• Task brief:
From the line with "First-principles data" through the line with "an extra B atom", inclusive, return each line of the data below exactly and leave the rest out.

Saved data entries
==*==

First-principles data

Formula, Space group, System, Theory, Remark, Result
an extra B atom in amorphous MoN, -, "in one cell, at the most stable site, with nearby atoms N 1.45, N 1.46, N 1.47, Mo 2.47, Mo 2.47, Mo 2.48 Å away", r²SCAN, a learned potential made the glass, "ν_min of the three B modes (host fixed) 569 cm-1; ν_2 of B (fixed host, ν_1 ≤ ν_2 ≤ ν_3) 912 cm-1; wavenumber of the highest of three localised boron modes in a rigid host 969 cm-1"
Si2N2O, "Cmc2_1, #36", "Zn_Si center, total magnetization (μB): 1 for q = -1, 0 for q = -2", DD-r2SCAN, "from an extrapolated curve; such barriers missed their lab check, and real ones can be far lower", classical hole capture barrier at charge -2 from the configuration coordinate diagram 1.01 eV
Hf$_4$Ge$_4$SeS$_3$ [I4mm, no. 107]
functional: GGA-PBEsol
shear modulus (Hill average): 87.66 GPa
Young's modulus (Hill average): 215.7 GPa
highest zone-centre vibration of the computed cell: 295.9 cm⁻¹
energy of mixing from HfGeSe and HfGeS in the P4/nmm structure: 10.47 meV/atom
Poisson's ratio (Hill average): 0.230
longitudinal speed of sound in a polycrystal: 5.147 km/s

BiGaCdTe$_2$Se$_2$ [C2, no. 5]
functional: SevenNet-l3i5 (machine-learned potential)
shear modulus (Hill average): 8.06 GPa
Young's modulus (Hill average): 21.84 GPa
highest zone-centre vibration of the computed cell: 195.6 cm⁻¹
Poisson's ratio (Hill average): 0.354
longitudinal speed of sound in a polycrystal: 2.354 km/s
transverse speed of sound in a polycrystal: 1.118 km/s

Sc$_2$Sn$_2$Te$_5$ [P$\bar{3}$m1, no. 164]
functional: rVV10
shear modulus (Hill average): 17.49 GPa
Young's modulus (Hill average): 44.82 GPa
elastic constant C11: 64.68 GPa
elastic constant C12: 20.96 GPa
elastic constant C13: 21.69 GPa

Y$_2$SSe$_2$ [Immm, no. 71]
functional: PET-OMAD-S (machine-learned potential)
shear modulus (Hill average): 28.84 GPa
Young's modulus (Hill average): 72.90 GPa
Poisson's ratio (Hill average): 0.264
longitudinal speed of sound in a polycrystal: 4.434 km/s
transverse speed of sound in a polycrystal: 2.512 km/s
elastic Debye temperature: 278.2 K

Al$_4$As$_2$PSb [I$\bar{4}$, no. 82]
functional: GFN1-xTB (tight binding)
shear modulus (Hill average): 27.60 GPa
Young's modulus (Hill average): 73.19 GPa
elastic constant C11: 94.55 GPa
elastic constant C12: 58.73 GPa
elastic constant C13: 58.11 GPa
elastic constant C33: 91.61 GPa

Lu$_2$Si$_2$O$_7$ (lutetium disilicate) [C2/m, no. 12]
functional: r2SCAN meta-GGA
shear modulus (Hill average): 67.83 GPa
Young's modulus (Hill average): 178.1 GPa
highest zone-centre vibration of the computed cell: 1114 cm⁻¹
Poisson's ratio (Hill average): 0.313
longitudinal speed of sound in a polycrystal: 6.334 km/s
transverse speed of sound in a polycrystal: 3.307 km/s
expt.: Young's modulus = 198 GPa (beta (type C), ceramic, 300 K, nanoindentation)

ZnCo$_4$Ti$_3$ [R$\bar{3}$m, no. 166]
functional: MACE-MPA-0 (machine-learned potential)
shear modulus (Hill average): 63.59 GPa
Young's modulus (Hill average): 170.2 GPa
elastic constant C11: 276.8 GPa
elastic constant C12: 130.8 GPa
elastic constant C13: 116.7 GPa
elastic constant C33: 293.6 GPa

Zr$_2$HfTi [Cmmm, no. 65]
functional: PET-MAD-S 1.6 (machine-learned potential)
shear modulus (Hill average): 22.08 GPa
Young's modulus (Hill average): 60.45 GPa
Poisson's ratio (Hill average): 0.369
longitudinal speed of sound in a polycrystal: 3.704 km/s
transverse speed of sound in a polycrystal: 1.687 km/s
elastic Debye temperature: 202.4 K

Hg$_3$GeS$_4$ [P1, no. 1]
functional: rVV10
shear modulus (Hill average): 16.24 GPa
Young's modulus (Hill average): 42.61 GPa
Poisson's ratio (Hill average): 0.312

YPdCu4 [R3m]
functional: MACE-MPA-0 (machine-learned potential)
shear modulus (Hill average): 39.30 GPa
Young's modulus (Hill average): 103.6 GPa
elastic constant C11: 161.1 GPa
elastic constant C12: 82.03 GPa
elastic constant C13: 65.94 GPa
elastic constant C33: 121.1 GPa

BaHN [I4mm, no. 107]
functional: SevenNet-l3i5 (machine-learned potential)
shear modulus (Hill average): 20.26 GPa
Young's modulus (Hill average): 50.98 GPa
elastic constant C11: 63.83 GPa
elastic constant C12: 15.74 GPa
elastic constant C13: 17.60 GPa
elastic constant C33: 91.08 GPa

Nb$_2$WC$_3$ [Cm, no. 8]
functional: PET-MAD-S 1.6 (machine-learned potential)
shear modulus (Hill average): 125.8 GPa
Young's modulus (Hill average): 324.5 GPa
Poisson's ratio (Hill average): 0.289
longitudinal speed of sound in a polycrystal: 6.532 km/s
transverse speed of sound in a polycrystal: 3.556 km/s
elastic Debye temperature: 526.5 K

==*==

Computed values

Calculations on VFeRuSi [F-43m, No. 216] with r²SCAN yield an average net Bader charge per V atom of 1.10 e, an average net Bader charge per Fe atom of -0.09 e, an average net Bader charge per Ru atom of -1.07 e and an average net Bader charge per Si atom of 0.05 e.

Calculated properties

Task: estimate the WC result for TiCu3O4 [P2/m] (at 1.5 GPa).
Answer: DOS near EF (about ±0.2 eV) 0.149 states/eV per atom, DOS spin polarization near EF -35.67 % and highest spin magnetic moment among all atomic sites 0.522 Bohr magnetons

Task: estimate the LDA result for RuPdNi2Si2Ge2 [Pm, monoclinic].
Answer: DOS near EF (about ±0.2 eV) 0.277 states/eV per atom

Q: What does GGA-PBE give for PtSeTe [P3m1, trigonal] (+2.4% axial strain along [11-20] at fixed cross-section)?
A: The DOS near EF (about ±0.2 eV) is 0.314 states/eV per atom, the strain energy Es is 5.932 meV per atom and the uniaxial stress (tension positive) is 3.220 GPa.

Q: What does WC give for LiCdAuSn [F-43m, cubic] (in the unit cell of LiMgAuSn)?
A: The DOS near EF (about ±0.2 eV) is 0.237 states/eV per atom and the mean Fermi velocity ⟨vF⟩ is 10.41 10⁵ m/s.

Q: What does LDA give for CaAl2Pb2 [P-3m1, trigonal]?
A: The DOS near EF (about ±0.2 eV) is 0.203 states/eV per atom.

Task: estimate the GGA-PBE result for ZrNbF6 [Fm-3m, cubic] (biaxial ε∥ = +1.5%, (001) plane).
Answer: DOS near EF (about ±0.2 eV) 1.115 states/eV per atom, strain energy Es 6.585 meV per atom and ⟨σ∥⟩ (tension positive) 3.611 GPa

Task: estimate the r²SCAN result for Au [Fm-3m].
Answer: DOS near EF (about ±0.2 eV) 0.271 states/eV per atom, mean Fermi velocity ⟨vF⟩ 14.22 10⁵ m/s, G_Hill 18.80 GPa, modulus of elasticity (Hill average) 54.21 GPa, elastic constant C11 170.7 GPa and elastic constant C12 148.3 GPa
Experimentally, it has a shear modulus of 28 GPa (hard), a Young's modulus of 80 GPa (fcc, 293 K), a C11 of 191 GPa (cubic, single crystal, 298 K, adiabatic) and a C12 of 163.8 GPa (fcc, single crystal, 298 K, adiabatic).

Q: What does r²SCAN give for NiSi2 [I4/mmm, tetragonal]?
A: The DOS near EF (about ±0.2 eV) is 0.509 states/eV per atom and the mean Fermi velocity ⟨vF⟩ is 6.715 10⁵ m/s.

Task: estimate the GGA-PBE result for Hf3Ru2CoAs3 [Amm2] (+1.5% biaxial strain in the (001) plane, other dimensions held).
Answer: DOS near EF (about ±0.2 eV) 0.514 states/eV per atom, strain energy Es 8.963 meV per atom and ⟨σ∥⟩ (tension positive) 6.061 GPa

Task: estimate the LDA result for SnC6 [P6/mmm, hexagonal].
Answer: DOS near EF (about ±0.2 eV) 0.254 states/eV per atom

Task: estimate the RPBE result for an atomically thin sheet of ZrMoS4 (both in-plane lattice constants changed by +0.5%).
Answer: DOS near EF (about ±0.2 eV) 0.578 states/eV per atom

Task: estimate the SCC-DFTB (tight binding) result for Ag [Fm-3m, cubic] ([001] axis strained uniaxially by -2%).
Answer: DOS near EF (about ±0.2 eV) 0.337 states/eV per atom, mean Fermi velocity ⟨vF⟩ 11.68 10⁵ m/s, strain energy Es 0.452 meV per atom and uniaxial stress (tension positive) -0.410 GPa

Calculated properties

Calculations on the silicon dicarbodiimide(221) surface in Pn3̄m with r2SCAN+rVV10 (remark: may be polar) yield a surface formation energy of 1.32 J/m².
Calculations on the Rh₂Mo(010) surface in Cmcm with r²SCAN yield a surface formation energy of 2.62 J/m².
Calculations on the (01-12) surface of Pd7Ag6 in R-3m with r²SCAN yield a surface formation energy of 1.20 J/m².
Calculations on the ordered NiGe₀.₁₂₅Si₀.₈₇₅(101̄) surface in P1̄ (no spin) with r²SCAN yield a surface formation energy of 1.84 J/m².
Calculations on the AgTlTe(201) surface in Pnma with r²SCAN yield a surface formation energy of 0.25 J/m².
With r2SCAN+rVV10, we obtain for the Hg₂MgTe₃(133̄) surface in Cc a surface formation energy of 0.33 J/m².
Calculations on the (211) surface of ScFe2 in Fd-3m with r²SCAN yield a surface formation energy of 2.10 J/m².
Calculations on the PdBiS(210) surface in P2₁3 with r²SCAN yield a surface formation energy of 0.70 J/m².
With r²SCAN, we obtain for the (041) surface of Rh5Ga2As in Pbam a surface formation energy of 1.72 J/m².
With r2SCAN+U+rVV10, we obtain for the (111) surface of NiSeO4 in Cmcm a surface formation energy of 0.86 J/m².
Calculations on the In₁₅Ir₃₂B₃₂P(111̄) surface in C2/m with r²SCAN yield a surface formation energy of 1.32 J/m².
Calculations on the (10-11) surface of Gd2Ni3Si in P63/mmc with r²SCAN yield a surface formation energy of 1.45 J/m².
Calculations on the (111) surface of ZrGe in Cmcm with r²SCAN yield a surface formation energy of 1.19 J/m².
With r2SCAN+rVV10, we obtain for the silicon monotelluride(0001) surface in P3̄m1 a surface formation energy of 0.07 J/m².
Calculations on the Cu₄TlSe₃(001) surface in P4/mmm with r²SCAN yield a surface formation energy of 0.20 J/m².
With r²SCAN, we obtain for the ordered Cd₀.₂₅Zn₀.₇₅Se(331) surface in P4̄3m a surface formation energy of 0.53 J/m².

==*==

• Response:
First-principles data

Formula, Space group, System, Theory, Remark, Result
an extra B atom in amorphous MoN, -, "in one cell, at the most stable site, with nearby atoms N 1.45, N 1.46, N 1.47, Mo 2.47, Mo 2.47, Mo 2.48 Å away", r²SCAN, a learned potential made the glass, "ν_min of the three B modes (host fixed) 569 cm-1; ν_2 of B (fixed host, ν_1 ≤ ν_2 ≤ ν_3) 912 cm-1; wavenumber of the highest of three localised boron modes in a rigid host 969 cm-1"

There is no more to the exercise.